Implementation of McMurchie-Davidson algorithm for Gaussian AO integrals suited for SIMD processors

TL;DR

This paper presents an optimized implementation of the McMurchie-Davidson algorithm for Gaussian atomic orbital integrals, leveraging SIMD instructions to achieve high performance on modern processors, with open-source availability.

Contribution

It introduces a SIMD-optimized, portable implementation of the McMurchie-Davidson scheme that outperforms existing methods in speed and efficiency.

Findings

Achieves up to 50% of hardware peak FP64 performance on SIMD platforms.

Provides up to 30x speedup over traditional Obara-Saika schemes.

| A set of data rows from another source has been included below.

DFT results

compound  space group  system  theory  remark  result
zincblende indium arsenide  F-43m  Na replacing In (Na_In)  r²SCAN+rVV10 with HSE06 band edges  spin-orbit coupling matters here, and is left out; may be too deep; only probably shallow; this method missed its lab check  charge-state transition level (0/-1) referenced to the VBM 0.13 eV; charge-state transition level (0/-1) under the CBM 0.29 eV
tetragonal zirconia  -  Re replacing Zr (Re_Zr)  hybrid DFT (HSE06)  spin-orbit coupling matters here, and is left out; less sure for a partly filled d or f shell; the host's gap may be too narrow  charge-state transition level (0/-1) referenced to the VBM 4.48 eV; charge-state transition level (0/-1) under the CBM 1.26 eV
Na on W's site in free-standing monolayer 2H-WSe2  -  -  r²SCAN+rVV10  such values missed their lab check  charge-state transition level (+1/0) referenced to the VBM 0.02 eV; charge-state transition level (+1/0) under the CBM 1.68 eV; defect level ε(+1/0) with respect to the vacuum level -5.32 eV; charge-state transition level (0/-1) referenced to the VBM 0.84 eV; charge-state transition level (0/-1) under the CBM 0.86 eV; defect level ε(0/-1) with respect to the vacuum level -4.51 eV
wurtzite beryllium oxide  P6_3mc  Ge replacing Be (Ge_Be)  r²SCAN with HSE06 band edges  a charge may not be stable; the host's gap may be too narrow  charge-state transition level (+1/0) referenced to the VBM 5.03 eV; charge-state transition level (+1/0) under the CBM 4.54 eV
hexagonal lanthanum oxide  -  vacancy-N pair (V_O–N_O), most favourable atomic arrangement for each defect charge  DD-r²SCAN  its two charges lie on unlike sites or axes; not checked against measurements  charge-state transition level (+1/0) referenced to the VBM 4.28 eV; pressure coefficient of the energy separation from the VBM up to the (+1/0) level 14 meV/GPa; pressure derivative of the (+1/0) level depth below the conduction-band minimum -11 meV/GPa
beta-silicon carbide  -  interstitial C (C_i), most favourable atomic arrangement for each defect charge  DD-r²SCAN  the spin is unsure; not checked against measurements  charge-state transition level (+1/0) referenced to the VBM 1.77 eV; pressure coefficient of the energy separation from the VBM up to the (+1/0) level 8 meV/GPa; pressure derivative of the (+1/0) level depth below the conduction-band minimum -10 meV/GPa
cubic yttrium oxide  Ia-3  Zn replacing Y (Zn_Y), 24d site, 6-fold O coordination, mean distance 2.28 Å  DD-RSH-CAM  the carriers may be the host's own; a charge may not be stable; the host's gap may be too wide; this method missed its lab check  charge-state transition level (-1/-3) referenced to the VBM 6.46 eV; charge-state transition level (-1/-3) under the CBM 0.62 eV
As on S's site in free-standing monolayer 1T-HfS2  -  -  rev-vdW-DF2  such values missed their lab check  charge-state transition level (+2/+1) referenced to the VBM -0.03 eV; charge-state transition level (+2/+1) under the CBM 1.25 eV; defect level ε(+2/+1) with respect to the vacuum level -6.55 eV; charge-state transition level (+1/0) referenced to the VBM 0.24 eV; charge-state transition level (+1/0) under the CBM 0.98 eV; defect level ε(+1/0) with respect to the vacuum level -6.28 eV
alpha-quartz SiO2  P3221  Pd on Si's site, net spin 0 μB at charge -2 and 1 μB at charge -3  HISS  an unsure charge correction; a lower state was found; this method missed its lab check  charge-state transition level (-2/-3) referenced to the VBM 8.57 eV; charge-state transition level (-2/-3) under the CBM 0.41 eV
tetragonal perovskite barium titanate  -  Ru replacing Ti (Ru_Ti)  hybrid DFT (HSE06)  the perfect host is probably unstable at 0 K; less sure for a partly filled d or f shell; the host's gap is unsure  charge-state transition level (+2/+1) referenced to the VBM 0.59 eV; charge-state transition level (+2/+1) under the CBM 2.77 eV; charge-state transition level (+1/0) referenced to the VBM 1.83 eV; charge-state transition level (+1/0) under the CBM 1.54 eV; charge-state transition level (0/-1) referenced to the VBM 2.12 eV; charge-state transition level (0/-1) under the CBM 1.24 eV
alpha-tellurium dioxide  -  Sb replacing Te (Sb_Te)  r²SCAN with HSE06 band edges  the host's gap may be too narrow; this method missed its lab check  charge-state transition level (+1/-1) referenced to the VBM 1.23 eV; charge-state transition level (+1/-1) under the CBM 2.94 eV
an extra Zn atom in amorphous Si3N4  -  mean over cells' lowest sites  HSE06 on r²SCAN geometries  not checked against measurements; a learned potential made the glass; the guest binds to a flaw of the glass in some cells; a charge between them is left out, as it didn't stay on the guest  charge-state transition level (+2/0) referenced to the VBM 1.95 eV
monoclinic HfO2  P21/c  Ti on Hf's site next to interstitial O, in its lowest form at each charge  hybrid DFT (HSE06)  not checked against measurements  charge-state transition level (0/-2) referenced to the VBM 2.39 eV; pressure coefficient of the energy separation from the VBM up to the (0/-2) level -2 meV/GPa; pressure derivative of the (0/-2) level depth below the conduction-band minimum 3 meV/GPa
In substitutional at the Se site of freestanding single-layer InSe  -  -  r²SCAN+rVV10  such values missed their lab check  charge-state transition level (0/-1) referenced to the VBM 1.66 eV; charge-state transition level (0/-1) under the CBM 0.41 eV; defect level ε(0/-1) with respect to the vacuum level -4.61 eV
extra Zn atom in amorphous SiO2 with one OH group per six Si  -  averaged over the lowest-energy site in each cell  r²SCAN+rVV10 on r²SCAN geometries  not checked against measurements; the glass is a bond-switching model  charge-state transition level (+2/0) referenced to the VBM 2.45 eV
α-alumina  -  Se replacing O (Se_O), M_tot = 1 μ_B at q = +1, M_tot = 0 μ_B at q = 0  DD-r²SCAN  one charge is never the lowest (negative U)  charge-state transition level (+1/0) referenced to the VBM 3.32 eV; charge-state transition level (+1/0) under the CBM 6.83 eV
ordered In0.75Al0.25As  P-43m  interstitial P (P_i), chemically ordered alloy  DD-RSH-CAM  a lower state may be missing; spin-orbit coupling matters here, and is left out; a charge may not be stable; this method missed its lab check  charge-state transition level (+3/+1) referenced to the VBM 0.01 eV; charge-state transition level (+3/+1) under the CBM 1.14 eV; charge-state transition level (0/-1) referenced to the VBM 1.11 eV; charge-state transition level (0/-1) under the CBM 0.05 eV
rhombohedral lanthanum aluminate  R-3c  vacancy-vacancy pair (V_O–V_La), most favourable atomic arrangement for each defect charge  DD-r²SCAN  not checked against measurements  charge-state transition level (0/-1) referenced to the VBM 0.98 eV
hawleyite (cadmium sulfide)  -  La replacing Cd (La_Cd)  DD-RSH-CAM + a hydrogenic model with r²SCAN's band mass  less sure for a partly filled d or f shell; this method missed its lab check  charge-state transition level (+1/0) referenced to the VBM 2.65 eV; charge-state transition level (+1/0) under the CBM 0.03 eV
IGZO  P2/m  H-Sn pair (H_i–Sn_Ga), no cation disorder, net spin moment 1 μB in charge state +1 and 0 μB in charge state 0, charge state 0 being a metastable configuration  hybrid DFT (HSE06)  one charge is never the lowest (negative U); the pair isn't bound at some charges  charge-state transition level (+1/0) referenced to the VBM 2.61 eV; charge-state transition level (+1/0) under the CBM 0.41 eV
ordered Hf0.5Zr0.5O2  Cmmm  interstitial C (C_i)  G0W0 from r²SCAN + r²SCAN relaxation energies  a lower state may be missing; the host's gap may be too narrow; not converged with the cell's size; not checked against measurements  charge-state transition level (+2/0) referenced to the VBM 3.41 eV; charge-state transition level (0/-2) referenced to the VBM 3.47 eV
Si adatom on free-standing monolayer 2H-WS2  -  -  r²SCAN+rVV10  such values missed their lab check  charge-state transition level (+2/+1) referenced to the VBM -0.02 eV; charge-state transition level (+2/+1) under the CBM 2.00 eV; defect level ε(+2/+1) with respect to the vacuum level -5.97 eV; charge-state transition level (+1/0) referenced to the VBM 0.74 eV; charge-state transition level (+1/0) under the CBM 1.23 eV; defect level ε(+1/0) with respect to the vacuum level -5.21 eV
interstitial silicon within the layer of free-standing single-layer 2H-MoSe2  -  -  r²SCAN+rVV10 + spin-orbit coupling  the same atoms are lower as another defect; such values missed their lab check  charge-state transition level (+1/0) referenced to the VBM -0.24 eV; charge-state transition level (+1/0) under the CBM 1.70 eV; defect level ε(+1/0) with respect to the vacuum level -5.72 eV; charge-state transition level (0/-1) referenced to the VBM 1.80 eV; charge-state transition level (0/-1) under the CBM -0.34 eV; defect level ε(0/-1) with respect to the vacuum level -3.68 eV
wurtzite gallium nitride  P6_3mc  Cu replacing Ga (Cu_Ga), most favourable atomic arrangement for each defect charge  hybrid DFT (HSE06)  not checked against measurements  charge-state transition level (0/-1) referenced to the VBM 1.03 eV; pressure coefficient of the energy separation from the VBM up to the (0/-1) level 8 meV/GPa; pressure derivative of the (0/-1) level depth below the conduction-band minimum 30 meV/GPa
N on O's site in amorphous In-Zn oxide (In:Zn = 1:5)  -  at an O site originally bonded to Zn at 2.08 Å, Zn at 2.08 Å, In at 2.20 Å, In at 2.31 Å  DFT (r2SCAN)  a learned potential made the glass; not checked against measurements, and a related check on crystals missed; one site in one model  charge-state transition level (+1/-1) referenced to the VBM 0.46 eV
rhombohedral antimony telluride  R-3m  interstitial Al (Al_i)  hybrid DFT (HSE06)  an unsure finite-size correction; a lower state may be missing; spin-orbit coupling matters here, and is left out; a charge may not be stable; this method missed its lab check  charge-state transition level (+3/+1) referenced to the VBM 0.09 eV; charge-state transition level (+3/+1) under the CBM 0.34 eV
Sn on N's site in free-standing monolayer h-BN  -  -  rev-vdW-DF2  such values missed their lab check  charge-state transition level (+1/0) referenced to the VBM 0.68 eV; defect level ε(+1/0) with respect to the vacuum level -5.30 eV; charge-state transition level (0/-1) referenced to the VBM 2.87 eV; defect level ε(0/-1) with respect to the vacuum level -3.10 eV
diamond (carbon)  -  substitutional Be (Be_C), most favourable atomic arrangement for each defect charge  hybrid DFT (HSE06)  the spin is unsure  charge-state transition level (0/-1) referenced to the VBM 1.06 eV; pressure coefficient of the energy separation from the VBM up to the (0/-1) level -1 meV/GPa; pressure derivative of the (0/-1) level depth below the conduction-band minimum 6 meV/GPa
wurtzite zinc oxide  -  vacancy on the Zn sublattice (V_Zn), M_tot = 3 μ_B at q = +1, M_tot = 2 μ_B at q = 0  DD-r²SCAN  -  charge-state transition level (+1/0) referenced to the VBM 0.86 eV; charge-state transition level (+1/0) under the CBM 2.49 eV
wurtzite AlN  P63mc  Sn on Al's site, net spin 0 μB at charge +1 and 1 μB at charge 0  hybrid DFT (HSE06)  one charge is never the lowest (negative U)  charge-state transition level (+1/0) referenced to the VBM 4.70 eV; charge-state transition level (+1/0) under the CBM 0.90 eV
an extra In atom in silicon-rich hydrogenated amorphous silicon nitride (SiN:H) with 13% H  -  mean over cells' lowest sites  HSE06 on r²SCAN geometries  not checked against measurements; the glass is a bond-switching model; a charge between them is left out, as it didn't stay on the guest; inside a band  charge-state transition level (+3/+1) referenced to the VBM -0.01 eV
zincblende gallium arsenide  F-43m  interstitial Si (Si_i)  G0W0 from r²SCAN + r²SCAN relaxation energies  a lower state may be missing; the guest may have taken a host atom's site; spin-orbit coupling matters here, and is left out; not converged with the cell's size; not checked against measurements  charge-state transition level (+2/0) referenced to the VBM 0.95 eV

Open-source implementation in LibintX library.

Abstract

We report an implementation of the McMurchie-Davidson evaluation scheme for 1- and 2-particle Gaussian AO integrals designed for processors with Single Instruction Multiple Data (SIMD) instruction sets. Like in our recent MD implementation for graphical processing units (GPUs) [J. Chem. Phys. 160, 244109 (2024)], variable-sized batches of shellsets of integrals are evaluated at a time. By optimizing for the floating point instruction throughput rather than minimizing the number of operations, this approach achieves up to 50% of the theoretical hardware peak FP64 performance for many common SIMD-equipped platforms (AVX2, AVX512, NEON), which translates to speedups of up to 30 over the state-of-the-art one-shellset-at-a-time implementation of Obara-Saika-type schemes in Libint for a variety of primitive and contracted integrals. As with our previous work, we rely on the standard C++ programming language -- such as the std::simd standard library feature to be included in the 2026 ISO C++ standard -- without any explicit code generation to keep the code base small and portable. The implementation is part of the open source LibintX library freely available at https://github.com/ValeevGroup/libintx.